Here, it is undisputed that defendant did, in fact, live in his truck — and had done so, exclusively, for several years.7 Accordingly, defendant’s truck was his “place of residence,” and the trial court should have granted his motion for judgment of acquittal based on ORS 166.250(2)(b).

Reversed.

Defendant also contends that he was alternatively entitled to a judgment of acquittal on the ground that the state had failed to prove that the handguns found in the truck were operable and, thus, constituted "firearms” within the meaning of ORS 166.210(2) (defining a “firearm” as “a weapon, by whatever name known, which is designed to expel a projectile by the action of powder and which is readily capable of use as a weapon”). Given our disposition, we do not address that alternative argument.

The question of whether a truck can be a “place of residence” is a matter of first impression in Oregon and is, apparently, unresolved in other jurisdictions as well. See W. M. Moldoff, Offense of Carrying Concealed Weapon as Affected by *719Manner of Carrying or Place of Concealment, 43 ALR 2d 492 (2005) (canvassing case law).

The legislature added the language stating that “ ‘residence’ includes a recreational vessel or recreational vehicle while used, for whatever period of time, as residential quarters” in 1985. Or Laws 1985, ch 543, § 3. Defendant does not contend that his pickup truck was a “recreational vehicle” as that term is used in ORS 166.250(2)(b). Cf. ORS 446.003(33) defining “recreational vehicle” as a vehicle “that is designed for human occupancy and to be used temporarily for recreational, seasonal or emergency purposes and, as further defined, by rule[.]”

The state’s understanding of a “fixed structure” is literal.
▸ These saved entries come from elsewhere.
DFT results

According to r2SCAN+rVV10, monoclinic Rb<sub>2</sub>Er<sub>2</sub>PaTe<sub>6</sub> (space group C2/m, no. 12) has an electron density of states mass of 4.0 m_e, an effective density of conduction states at 300 K of 2e+20 per cm³, a distance to the next conduction band of its spin of 0.00 eV, a distance to the conduction bottom of the other spin of 0.12 eV, a hole density of states mass of 16 m_e and an effective density of valence states at 300 K of 1.6e+21 per cm³.
According to r2SCAN+rVV10, rhombohedral LuAg<sub>3</sub>Cl<sub>6</sub> (space group R-3, no. 148) has an electron density of states mass of 0.36 m_e, an effective density of conduction states at 300 K of 5.4e+18 per cm³, a distance to the next conduction band of 1.52 eV, a hole mass of 2.7 m_e, a hole density of states mass of 7.6 m_e and an effective density of valence states at 300 K of 5.2e+20 per cm³.
At the r²SCAN level, orthorhombic RbCuPdF<sub>5</sub> (space group Pnma, no. 62) shows an electron density of states mass of 17 m_e, an effective density of conduction states at 300 K of 1.7e+21 per cm³, a distance to the next conduction band of its spin of 0.00 eV, a hole mass of 3.1 m_e, a hole density of states mass of 4.6 m_e and an effective density of valence states at 300 K of 2.5e+20 per cm³.
At the r²SCAN level, trigonal SrRuVO<sub>6</sub> (space group P3, no. 143) shows an electron density of states mass of 17 m_e, an effective density of conduction states at 300 K of 1.8e+21 per cm³, a distance to the next conduction band of its spin of 0.01 eV, a hole mass of 8.1 m_e, a hole density of states mass of 7.1 m_e and an effective density of valence states at 300 K of 4.8e+20 per cm³.
At the r2SCAN+U+rVV10 level, HgMnCl6 (space group R-3m) shows an electron density of states mass of 7.3 m_e, an effective density of conduction states at 300 K of 5e+20 per cm³, a distance to the next conduction band of its spin of 0.02 eV, a hole mass of 3.0 m_e, a hole density of states mass of 6.8 m_e and an effective density of valence states at 300 K of 4.5e+20 per cm³.
At the r2SCAN+rVV10 level, monoclinic AgBi<sub>3</sub>Se<sub>5</sub> (space group C2/m, no. 12) shows an electron density of states mass of 0.47 m_e, an effective density of conduction states at 300 K of 8.2e+18 per cm³, a distance to the next conduction band of 0.11 eV, a hole mass of 0.52 m_e, a hole density of states mass of 0.65 m_e and an effective density of valence states at 300 K of 1.3e+19 per cm³.
At the r²SCAN level, Rb3In(IO3)6 (space group P-1) shows an electron density of states mass of 1.4 m_e, an effective density of conduction states at 300 K of 4.3e+19 per cm³, a distance to the next conduction band of 0.28 eV, a hole mass of 1.5 m_e, a hole density of states mass of 2.4 m_e and an effective density of valence states at 300 K of 9.2e+19 per cm³.
According to r2SCAN+rVV10, rhombohedral ordered In<sub>0.5</sub>Al<sub>0.5</sub>Sb (space group R3m, no. 160) has an electron density of states mass of 0.21 m_e, an effective density of conduction states at 300 K of 2.4e+18 per cm³, a distance to the next conduction band of 0.18 eV, a hole mass of 0.31 m_e, a hole density of states mass of 0.80 m_e and an effective density of valence states at 300 K of 1.8e+19 per cm³.
At the r2SCAN+rVV10 level, rhombohedral TlScSeS (space group R3m, no. 160) shows an electron density of states mass of 1.4 m_e, an effective density of conduction states at 300 K of 4.4e+19 per cm³, a distance to the next conduction band of 0.81 eV, a hole mass of 0.34 m_e, a hole density of states mass of 0.43 m_e and an effective density of valence states at 300 K of 7.1e+18 per cm³.
At the r²SCAN level, apatite-type Ba<sub>5</sub>Os<sub>3</sub>O<sub>15</sub>Cl shows an electron density of states mass of 13 m_e, an effective density of conduction states at 300 K of 1.2e+21 per cm³, a distance to the next conduction band of its spin of 0.00 eV, a distance to the conduction bottom of the other spin of 0.03 eV, a hole mass of 35 m_e and a hole density of states mass of 13 m_e.
At the r2SCAN+rVV10 level, rhombohedral Sr<sub>2</sub>P<sub>2</sub>Se<sub>6</sub> (space group R-3, no. 148) shows an electron density of states mass of 1.4 m_e, an effective density of conduction states at 300 K of 4.1e+19 per cm³, a distance to the next conduction band of 0.16 eV, a hole mass of 1.0 m_e, a hole density of states mass of 2.2 m_e and an effective density of valence states at 300 K of 8.5e+19 per cm³.
At the r²SCAN level, orthorhombic disodium ditungstate (space group Cmc2<sub>1</sub>, no. 36) shows an electron density of states mass of 2.1 m_e, an effective density of conduction states at 300 K of 7.9e+19 per cm³, a distance to the next conduction band of 0.03 eV, a hole mass of 3.3 m_e, a hole density of states mass of 8.9 m_e and an effective density of valence states at 300 K of 6.7e+20 per cm³.
At the r2SCAN+U+rVV10 level, tetragonal Tl<sub>4</sub>Mn<sub>3</sub>Cl<sub>10</sub> (space group I4/mmm, no. 139) shows an electron density of states mass of 1.7 m_e, an effective density of conduction states at 300 K of 5.3e+19 per cm³, a distance to the next conduction band of its spin of 0.00 eV, a hole mass of 5.8 m_e, a hole density of states mass of 4.6 m_e and an effective density of valence states at 300 K of 2.5e+20 per cm³.
At the r2SCAN+rVV10 level, KTl2InBr4 (space group P2/m) shows an electron density of states mass of 0.49 m_e, an effective density of conduction states at 300 K of 8.6e+18 per cm³, a distance to the next conduction band of 0.25 eV, a hole mass of 0.37 m_e, a hole density of states mass of 0.52 m_e and an effective density of valence states at 300 K of 9.4e+18 per cm³.
According to r²SCAN, cubic Y<sub>2</sub>Pt<sub>2</sub>S<sub>7</sub> (space group Fd-3m, no. 227) has an electron density of states mass of 0.84 m_e, an effective density of conduction states at 300 K of 1.9e+19 per cm³, a distance to the next conduction band of 0.00 eV, a hole mass of 0.79 m_e, a hole density of states mass of 2.4 m_e and an effective density of valence states at 300 K of 9.2e+19 per cm³.
According to r²SCAN, triclinic In<sub>6</sub>Sn<sub>8</sub>S<sub>19</sub> (space group P1, no. 1) has an electron density of states mass of 1.3 m_e, an effective density of conduction states at 300 K of 3.9e+19 per cm³, a distance to the next conduction band of 0.30 eV, a hole mass of 1.3 m_e, a hole density of states mass of 1.9 m_e and an effective density of valence states at 300 K of 6.5e+19 per cm³.
At the r2SCAN+rVV10 level, monoclinic BaAg<sub>2</sub>SiTe<sub>3</sub>Se (space group Cm, no. 8) shows an electron density of states mass of 0.42 m_e, an effective density of conduction states at 300 K of 6.9e+18 per cm³, a distance to the next conduction band of 1.48 eV, a hole mass of 0.37 m_e, a hole density of states mass of 0.37 m_e and an effective density of valence states at 300 K of 5.7e+18 per cm³.
According to r2SCAN+rVV10, triclinic Mn<sub>9</sub>Te<sub>8</sub> (space group P1, no. 1) has an electron density of states mass of 3.1 m_e, an effective density of conduction states at 300 K of 1.4e+20 per cm³, a distance to the next conduction band of its spin of 0.01 eV, a hole mass of 0.47 m_e, a hole density of states mass of 0.94 m_e and an effective density of valence states at 300 K of 2.3e+19 per cm³.
According to r2SCAN+rVV10, monoclinic Cs<sub>2</sub>HoTmSe<sub>4</sub> (space group P2/m, no. 10) has an electron density of states mass of 1.1 m_e, an effective density of conduction states at 300 K of 2.9e+19 per cm³, a distance to the next conduction band of 0.00 eV, a hole mass of 0.71 m_e, a hole density of states mass of 1.5 m_e and an effective density of valence states at 300 K of 4.5e+19 per cm³.
According to r2SCAN+rVV10, monoclinic Ba<sub>3</sub>ScBi<sub>3</sub> (space group P2<sub>1</sub>/c, no. 14) has an electron density of states mass of 3.9 m_e, an effective density of conduction states at 300 K of 1.9e+20 per cm³, a distance to the next conduction band of 0.00 eV, a hole mass of 1.4 m_e, a hole density of states mass of 2.2 m_e and an effective density of valence states at 300 K of 8.1e+19 per cm³.
According to r2SCAN+U, ZnMn3O(PO4)3 (space group P21/m) has an electron density of states mass of 2.6 m_e, an effective density of conduction states at 300 K of 1e+20 per cm³, a distance to the next conduction band of its spin of 0.13 eV, a distance to the conduction bottom of the other spin of 0.37 eV, a hole mass of 2.8 m_e and a hole density of states mass of 3.4 m_e.
At the r²SCAN level, triclinic Y<sub>4</sub>Cu<sub>7</sub>O<sub>16</sub> (space group P-1, no. 2) shows an electron density of states mass of 9.3 m_e, an effective density of conduction states at 300 K of 7.1e+20 per cm³, a distance to the next conduction band of its spin of 0.00 eV, a distance to the conduction bottom of the other spin of 0.00 eV, a hole mass of 9.4 m_e and a hole density of states mass of 4.2 m_e.
According to r2SCAN+rVV10, rhombohedral NaUSb<sub>2</sub>S<sub>6</sub> (space group R3, no. 146) has an electron density of states mass of 6.8 m_e, an effective density of conduction states at 300 K of 4.5e+20 per cm³, a distance to the next conduction band of its spin of 0.02 eV, a distance to the conduction bottom of the other spin of 0.24 eV, a hole mass of 19 m_e and a hole density of states mass of 6.3 m_e.
According to r2SCAN+U, monoclinic Ag<sub>2</sub>CuNiF<sub>6</sub> (space group P2<sub>1</sub>/c, no. 14) has an electron density of states mass of 14 m_e, an effective density of conduction states at 300 K of 1.3e+21 per cm³, a distance to the next conduction band of its spin of 1.78 eV, a hole mass of 11 m_e, a hole density of states mass of 11 m_e and an effective density of valence states at 300 K of 9.2e+20 per cm³.
According to r²SCAN, monoclinic SrRh(PO<sub>4</sub>)<sub>2</sub> (space group C2/m, no. 12) has an electron density of states mass of 12 m_e, an effective density of conduction states at 300 K of 1e+21 per cm³, a distance to the next conduction band of its spin of 1.82 eV, a hole mass of 5.1 m_e, a hole density of states mass of 10 m_e and an effective density of valence states at 300 K of 8e+20 per cm³.
At the r²SCAN level, tetragonal K<sub>6</sub>PbO<sub>5</sub> (space group I4mm, no. 107) shows an electron density of states mass of 0.55 m_e, an effective density of conduction states at 300 K of 1e+19 per cm³, a distance to the next conduction band of 2.57 eV, a hole mass of 11 m_e, a hole density of states mass of 11 m_e and an effective density of valence states at 300 K of 8.9e+20 per cm³.
According to r2SCAN+rVV10, triclinic C<sub>11</sub>H<sub>14</sub>O<sub>3</sub> (space group P1, no. 1) has an electron density of states mass of 3.7 m_e, an effective density of conduction states at 300 K of 1.8e+20 per cm³, a distance to the next conduction band of 0.39 eV, a hole mass of 8.1 m_e, a hole density of states mass of 12 m_e and an effective density of valence states at 300 K of 1e+21 per cm³.
According to r2SCAN+rVV10, trigonal RbAgPbCl<sub>6</sub> (space group P312, no. 149) has an electron density of states mass of 1.6 m_e, an effective density of conduction states at 300 K of 4.9e+19 per cm³, a distance to the next conduction band of 4.01 eV, a hole mass of 16 m_e, a hole density of states mass of 17 m_e and an effective density of valence states at 300 K of 1.8e+21 per cm³.
At the r²SCAN level, LiV3Co4Sb4 (space group I-42m) shows an electron density of states mass of 0.96 m_e, an effective density of conduction states at 300 K of 2.4e+19 per cm³, a distance to the next conduction band of 0.28 eV, a hole mass of 2.0 m_e, a hole density of states mass of 7.0 m_e and an effective density of valence states at 300 K of 4.7e+20 per cm³.
At the r2SCAN+rVV10 level, triclinic Sc(NO<sub>3</sub>)<sub>2</sub>(OH)·3H<sub>2</sub>O (space group P-1, no. 2) shows an electron density of states mass of 4.5 m_e, an effective density of conduction states at 300 K of 2.4e+20 per cm³, a distance to the next conduction band of 0.12 eV, a hole mass of 27 m_e, a hole density of states mass of 18 m_e and an effective density of valence states at 300 K of 1.9e+21 per cm³.
At the r2SCAN+rVV10 level, triclinic C<sub>10</sub>H<sub>8</sub>O<sub>4</sub> (space group P-1, no. 2) shows an electron density of states mass of 2.3 m_e, an effective density of conduction states at 300 K of 9e+19 per cm³, a distance to the next conduction band of 0.51 eV, a hole mass of 4.4 m_e, a hole density of states mass of 5.7 m_e and an effective density of valence states at 300 K of 3.5e+20 per cm³.
According to r²SCAN, orthorhombic Sr<sub>2</sub>AlTiS<sub>5</sub> (space group Cmc2<sub>1</sub>, no. 36) has an electron density of states mass of 11 m_e, an effective density of conduction states at 300 K of 9.3e+20 per cm³, a distance to the next conduction band of its spin of 0.21 eV, a hole mass of 14 m_e, a hole density of states mass of 15 m_e and an effective density of valence states at 300 K of 1.5e+21 per cm³.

At oral argument, in response to a question posing a hypothetical, counsel for the state expressed the view that, if a person pitched a tent on his or her own property and lived in the tent for a year, the tent would not be the person’s “residence” because it was not a “fixed structure.”
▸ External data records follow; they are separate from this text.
We ran harmonic transition-state theory on r2SCAN+rVV10//rev-vdW-DF2 on the reaction NH* → H* + N* on Si-terminated ZrSi2(021) (axes c < a < b) (remark: the same calculation in rev-vdW-DF2 missed its lab check on barriers) and found that its log10 of the forward rate constant in s⁻¹ (200 °C) is -1.6, its log10 of the forward rate constant in s⁻¹ (300 °C) is 1.0, its log10 of the forward rate constant in s⁻¹ (400 °C) is 2.9 and its log10 of the backward rate constant in s⁻¹ (300 °C, per site at unit coverages) is 0.3.

We ran r2SCAN+rVV10 with HSE06 band edges on Co replacing In in cubic AlAs4In3 in P-43m (an ordered alloy, in the growth that favours it most, with chemical potentials relative to the elements of -0.22 eV for Co and -0.36 eV for In) (remark: not checked against measurements) and found that its formation energy with Fermi level at valence band top (charge +2) is 2.42 eV, its formation energy with Fermi level at valence band top (charge +1) is 2.01 eV, its formation energy with Fermi level at valence band top (charge -1) is 2.07 eV, its formation energy with Fermi level at valence band top (charge -2) is 3.77 eV and its formation energy with Fermi level in mid gap is 1.55 eV.

We ran DFT-r2SCAN on ZrSi2-type hafnium digermanide (r2SCAN structure, axes c < a < b) and found that its ballistic conductance per area (across the (001) plane) is 0.413 ×10¹⁵ S/m², its ballistic conductance per area (across the (100) plane) is 0.378 ×10¹⁵ S/m², its ballistic conductance per area (across the (010) plane) is 0.204 ×10¹⁵ S/m², its ballistic conductance per area (across the (110) plane) is 0.371 ×10¹⁵ S/m², its ballistic conductance per area (across the (101) plane) is 0.381 ×10¹⁵ S/m² and its ballistic conductance per area (across the (011) plane) is 0.406 ×10¹⁵ S/m².

We ran rev-vdW-DF2 on Al in place of one Si atom 5.4 Å below the Si-terminated C49-TiSi2(021) surface (axes a < c < b) (remark: the real surface would probably be partly covered by its own adatoms) and found that its height of Al above the clean surface's top atoms is -5.52 Å, its displacement of Al from the lattice site is 0.23 Å, its distance from Al to the nearest Si is 2.46 Å, its distance from Al to the nearest Ti is 2.61 Å, its Bader charge of Al is 0.64 e and its largest displacement of a host atom is 0.12 Å.

When an isolated system of one neutral aluminum atom and one neutral palladium atom (lowest electronic state found) is calculated with scalar-relativistic r2SCAN, the highest occupied orbital energy (0.2 Å apart) is -5.81 eV, the highest occupied orbital energy (0.25 Å apart) is -5.91 eV, the highest occupied orbital energy (0.3 Å apart) is -5.92 eV, the highest occupied orbital energy (0.35 Å apart) is -5.57 eV, the highest occupied orbital energy (0.4 Å apart) is -5.57 eV and the highest occupied orbital energy (0.45 Å apart) is -5.64 eV.

We ran HISS on V_O near the SiO2/Si(001) interface (1.3 Å into the amorphous SiO2 from interface 1, total charge +1, reaction: Si-H-Si → Si-Si + H on a nearby anion) (remark: one path at one site in one model; not checked against measurements) and found that its forward barrier is 2.51 eV.

When a substitutional Sb dopant in germanium (Ge) (charge +1, no free-carrier scattering) is calculated with HSE06 (partly with r2SCAN force constants) + T-matrix and Boltzmann transport (remark: the same calculation in r2SCAN missed its lab check on dopants that give free carriers), the lattice thermal conductivity at 300 K (1e17 defects/cm³) is 66.5 W/(m K), the lattice thermal conductivity at 300 K (1e18 defects/cm³) is 66.3 W/(m K), the lattice thermal conductivity at 300 K (1e19 defects/cm³) is 64.6 W/(m K), the lattice thermal conductivity at 300 K (1e20 defects/cm³) is 54.6 W/(m K) and the lattice thermal conductivity at 300 K (1e21 defects/cm³) is 32.5 W/(m K).

We ran r2SCAN+rVV10 on Be/O co-substituted zinc-blende AlN with cation-site Be and anion-site O fractions of 8.33% and 8.33% respectively (stress-free, one quasi-random Al44Be4N44O4 cell) and found that its effective coordination number of Al is 4.0, its mean bond length of Al is 1.881 Å, its effective coordination number of Be is 3.0, its mean bond length of Be is 1.715 Å, its effective coordination number of N is 3.9 and its mean bond length of N is 1.869 Å.

As measured, InN (P63mc) has a thermal conductivity of 1.2 W/(cm K). We ran HSE06 (partly with r2SCAN force constants) + Boltzmann transport (3- and 4-phonon and isotope scattering) on indium nitride (InN) (remark: only informally compared with measurements) and found that its lattice thermal conductivity at 300 K (perpendicular to c) is 130 W/(m K) and its lattice thermal conductivity at 300 K (along c) is 137 W/(m K).

When an extra Sn atom in organosilicate glass (SiCOH) whose bridges are one-quarter CH2 (charge 0, mean over cells' lowest sites) is calculated with DD-PBE0 on r2SCAN geometries (remark: not checked against measurements; the glass is a bond-switching model), the solution energy (against a free Sn atom) is -0.91 eV.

That understanding is corroborated by the “fixed and permanent” character of legal residence. If “place of residence” as used in ORS 166.250(2)(b) meant “place of legal residence” — requiring “a fixed and permanent” abode — a person “temporarily sojourning within” Oregon could never have a “place of residence” in Oregon. “Permanent” and “temporarily” are irreconcilable. And yet, ORS 166.250(2)(b) is explicitly to the contrary — it expressly states that a person temporarily sojourning within Oregon can have a “place of residence.” Thus, again, “place of residence” must connote place of actual residence.

As noted, the state derived the “fixed and permanent” requisite from definitions of legal residence, not actual residence. Further, even in defining legal residence, “fixed and permanent” are used in a temporal, and not a physical or structural, sense.
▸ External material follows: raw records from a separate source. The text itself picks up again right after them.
DFT results

K₃NbO₂SeS (space group Cm) | DFT (r2SCAN) | E_form: -1.9 eV per atom
Na₄Lu₄SeS₇ (space group R3m) | hybrid DFT (HSE06) | E_form: -2.0 eV per atom
Cd5ZnS4TeSe (space group Pm) | DFT (r2SCAN) | E_form: -0.7 eV per atom
Mg₃Y₃CuSi₂ (space group P6̄2m) | hybrid DFT (HSE06) (remark: doubtful: it includes the strain energy of another functional's geometry) | E_form: -0.6 eV per atom
Cu₂Nb₈O₂₁ (space group C2/m) | MACE-MPA-0 (machine-learned potential) | E_form: -2.5 eV per atom
Hf₂VMo₃Si₃ (space group Amm2) | BEEF-vdW | E_form: -0.5 eV per atom
Sr₅Ca₂ (space group C2/m) | DFT (PBEsol) | E_form: 0.0 eV per atom
Cd3ZnSTe3 (space group R3m) | DFT (LDA) (remark: doubtful: it includes the strain energy of another functional's geometry) | E_form: -0.3 eV per atom
Hf₃TiBi₂P₂ (space group P3m1) | PET-MAD-S 1.6 (machine-learned potential) | E_form: -0.9 eV per atom
La₅GaSe₄ (space group I4/m) | r2SCAN+D4 (remark: doubtful: it includes the strain energy of another functional's geometry) | E_form: -2.0 eV per atom
CoRh₃Pt₂Al₈ (space group Cm) | r2SCAN+rVV10 | E_form: -0.9 eV per atom
Zr₂BiO₂ (space group I4/mmm) | DFT (LDA) (remark: doubtful: it includes the strain energy of another functional's geometry) | E_form: -2.5 eV per atom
With DFT (PBEsol), we obtain for V2AlZn5 in C222, no. 21 (remark: doubtful: the cell and its end members may not have kept one structure) an enthalpy of mixing ΔH_mix from the I4/mmm end members VAl3 and VZn3 of 23.50 meV per atom.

{"compound": "SnGe7", "space_group": "Amm2", "method": "DFT (LDA)", "volume [Å³/atom]": 26}
{"compound": "SrMgS2", "space_group": "P4/mmm, No. 123", "method": "AM05", "remark": "without LO-TO splitting", "top optical phonon [cm-1]": 300}
{"compound": "ordered In0.8Ga0.2P0.2As0.8", "space_group": "R3m, No. 160", "system": "under uniaxial strain of +2.4% in the [0001] direction", "method": "optB88-vdW", "computed band gap [eV]": 0.0}
{"compound": "Al2NP", "space_group": "R3m", "method": "PBE+D3(BJ)", "lowest optical phonon at the zone centre (negative if imaginary) [cm⁻¹]": 150.0}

GaOCl (Pca21) was studied in DD-RSH-CAM with spin-orbit coupling, where its calculated DD-RSH-CAM Eg(min. direct) − Eg(fundamental) equals 0.00 eV.
Within DD-RSH-CAM, KMnO4 (I41/a) is found to have a calculated DD-RSH-CAM Eg(min. direct) − Eg(fundamental) of 0.05 eV.
Within DD-RSH-CAM with spin-orbit coupling, orthorhombic SnSe (Pnma) is found to have a calculated DD-RSH-CAM Eg(min. direct) − Eg(fundamental) of 0.05 eV.
Within DD-RSH-CAM with spin-orbit coupling, KNa2Sb (Fm-3m) is found to have a calculated DD-RSH-CAM Eg(min. direct) − Eg(fundamental) of 0.00 eV.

Calculated properties

Crystal  Symmetry  Functional  Result
lithium lead osmium oxide (LiPb₂OsO₆)  P2₁/c, #14  DFT (r2SCAN)  total DOS at the Fermi energy calculated with SOC 0.30 per eV per atom
copper indium zirconium sulfide (CuInZrS₃)  P2₁/m, #11  DFT (r2SCAN)  r²SCAN bandgap excluding SOC 0.64 eV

Given those circumstances, we need not determine in what circumstances, other than those described in the “recreational vehicle” and “recreational vessel” provision, a person might have more than one “place of residence” for purposes of ORS 166.250(2)(b). For the same reason (and, again, putting aside the explicit statutory provision governing “recreational vehicles” and “recreational vessels”), we need not attempt to determine in this case whether there is any minimum legally sufficient period of “actual residence” for purposes of ORS 166.250(2)(b).